As a former radio news director, reporter and anchor, I have -- until recent years -- always been a political junkie. Even though I am no longer in full time radio, I still do one radio program a week in connection with my apologetics ministry. Because of that, I still have to keep up to date on current events and politics. But I honestly have to say that I've grown weary with it. It hasn't helped much to see how little concerted evangelical efforts have mattered in the long term.
When I say that, I don't mean to say that no good was accomplished over the years. But if anything, we've helped slow the rot instead of stopping the rot altogether. Today, what little gains we have made are in serious jeopardy. While we wring our hands at the prospect of the hard left getting control of the White House and both houses of Congress, we ignore theological liberals gaining ascendancy in previously sound evangelical churches, not to mention the colleges and seminaries. Theological liberalism and the political liberalism of today go hand in hand. How in the world can Christians hold the line on issues like homosexual marriage when so-called evangelicals are waffling on whether homosexuality is even sin?
My friends have often heard me say that America is due getting a hard stick across her back from the Lord. I've said it for several years. So imagine how sobered I was to hear a man of no less caliber than Dr. John MacArthur saying in a sermon last year that God has abandoned America because of her unrepentant sin. And rather than calling America to repent, the church is beginning to join America in her apostasy.
When I look at the field of presidential candidates, I am not thrilled with any of them. I have liked Mike Huckabee, but withdrew my earlier endorsement of him for more consideration. His conservative credentials are questionable in some areas despite his correct stance -- so far -- on homosexuality and abortion. I have some doubt as to his theology now, especially after finding out that he backed the "moderates" in the Southern Baptist Convention, and his fondness for Rick Warren's way of doing things. Despite these reservations, Mike Huckabee seems the best a concerned evangelical can hope for in this rotten political and spiritual climate. I can't vote for Romney. I can't vote for McCain. I can't vote for Giuliani. And I certainly can't vote for anyone on the Democratic end of things.

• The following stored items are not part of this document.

Computed values

As measured, PbS (Fm-3m) has a volume of 25.98 Å³/atom (200 K, diffraction).
Task: estimate the PET-OMAD-S (machine-learned potential) result for galena (lead(II) sulfide) (space group Fm-3m) (initial structure: rock salt).
Answer: average volume per atom 26 Å³ per atom

Task: estimate the DFT (PBEsol) result for InAl2PAs2 (space group I-4m2) (biaxially strained by +0.75% in the (001) plane).
Answer: average volume per atom 24 Å³ per atom

Q: What does DFT (PBEsol) give for delta-Al3Ni2 (space group P-3m1)?
A: The average volume per atom is 13 Å³ per atom.

Q: What does PET-OMat-S (machine-learned potential) give for NbV (space group Pm-3m)?
A: The average volume per atom is 16 Å³ per atom.

When unstrained SiS2 (Ibam) is measured, the volume is 24.65 Å³/atom (diffraction).
Task: estimate the PBEsol+D3 result for orthorhombic silicon disulfide (space group Ibam) (uniaxial strain ∥ [100]: +2.4%).
Answer: average volume per atom 23 Å³ per atom

As measured, CdSe (P63mc) has a volume of 28.05 Å³/atom (diffraction).
Task: estimate the PET-OMAD-S (machine-learned potential) result for wurtzite cadmium selenide.
Answer: average volume per atom 28 Å³ per atom

In experiments on V3Ir (Pm-3n), the volume is 13.70 Å³/atom (diffraction).
Task: estimate the CHGNet 0.3.0 (machine-learned potential) result for A15 V3Ir (space group Pm-3n).
Answer: average volume per atom 14 Å³ per atom

Task: estimate the PW91 result for B20 PtAl (space group P213) (at p = 1.5 GPa).
Answer: average volume per atom 15 Å³ per atom

Task: estimate the PET-OMAD-S (machine-learned potential) result for CaGa (space group Cmcm).
Answer: average volume per atom 25 Å³ per atom

Q: What does DFT (PBEsol) give for MgZnSSe (space group P3m1)?
A: The average volume per atom is 22 Å³ per atom.

When unstrained Zn (P63/mmc) is measured, the volume is 15.21 Å³/atom (diffraction).
Q: What does r2SCAN meta-GGA give for hcp zinc (space group P63/mmc) (biaxially strained by -1.2% in the (0001) plane)?
A: The average volume per atom is 14 Å³ per atom.

Q: What does r2SCAN meta-GGA give for Ba2MgWSe6 (space group Fm-3m)?
A: The average volume per atom is 27 Å³ per atom.

Q: What does SevenNet-l3i5 (machine-learned potential) give for HfTi2C3 (space group I4/mmm)?
A: The average volume per atom is 11 Å³ per atom.

Measurements on unstrained SiO2 (P3121) find a volume of 12.58 Å³/atom (diffraction).
Task: estimate the DFT (PBE) result for low quartz (silica) (biaxially strained by -2.4% in the (0001) plane).
Answer: average volume per atom 12 Å³ per atom

Task: estimate the DFT (PBEsol) result for RuAg (space group R-3m).
Answer: average volume per atom 15 Å³ per atom

Measurements on Sc (P63/mmc) at ambient pressure find a volume of 24.97 Å³/atom (diffraction).
Task: estimate the DFT (PBE) result for α-scandium (at p = 6 GPa).
Answer: average volume per atom 22 Å³ per atom

When unstrained PbTiO3 (P4mm) is measured, the volume is 12.68 Å³/atom (298 K, diffraction).
Task: estimate the DFT (PBEsol) result for tetragonal PTO (space group P4mm) (biaxially strained by +2% in the (001) plane).
Answer: average volume per atom 13 Å³ per atom

In the lab, unstrained LaC2 (I4/mmm) shows a volume of 16.95 Å³/atom (diffraction).
Q: What does r2SCAN+SOC give for CaC2-type lanthanum dicarbide (biaxially strained by -1.2% in the (001) plane)?
A: The average volume per atom is 17 Å³ per atom.

Q: What does DFT (PBEsol) give for C14 YOs2 (space group P63/mmc)?
A: The average volume per atom is 18 Å³ per atom.

Measurements on Na2S (Fm-3m) find a volume of 23.39 Å³/atom (diffraction).
Q: What does PBE+D3 give for antifluorite sodium sulphide (space group Fm-3m)?
A: The average volume per atom is 22 Å³ per atom.

Q: What does MACE-MPA-0 (machine-learned potential) give for L10 NiCu?
A: The average volume per atom is 11 Å³ per atom.

Task: estimate the PET-OMat-S (machine-learned potential) result for ScAlN2 (space group R3m).
Answer: average volume per atom 13 Å³ per atom

Q: What does GFN1-xTB (tight binding) give for InAl2P2As (space group I-4m2) (biaxially strained by -1.5% in the (001) plane)?
A: The average volume per atom is 23 Å³ per atom.

Measurements on MgSiO3 (R-3) at ambient pressure find a volume of 8.75 Å³/atom (diffraction).
Q: What does DFT (PBE) give for akimotoite (magnesium metasilicate) (space group R-3) (at p = 12 GPa)?
A: The average volume per atom is 9 Å³ per atom.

Whatever happens, I won't decide not to vote, as some are considering. I might write in Bozo the Clown for president in the end, but I will exercise my right to vote while I still have one. Those who don't vote have no right to complain as far as I am concerned. Voting is a duty of citizenship, something they don't seem to teach much these days.
In essence, I have been ruminating out loud in this post. I know that God is sovereign, and that His purposes will be accomplished in the affairs of the nations. I have heard some say in the past that God can't judge America because His people are so numerous, and that America is a lighthouse for the Gospel.
Hmm. God can't judge America because His people are here? Tell that to Shadrach, Meshach, Abednego and Daniel.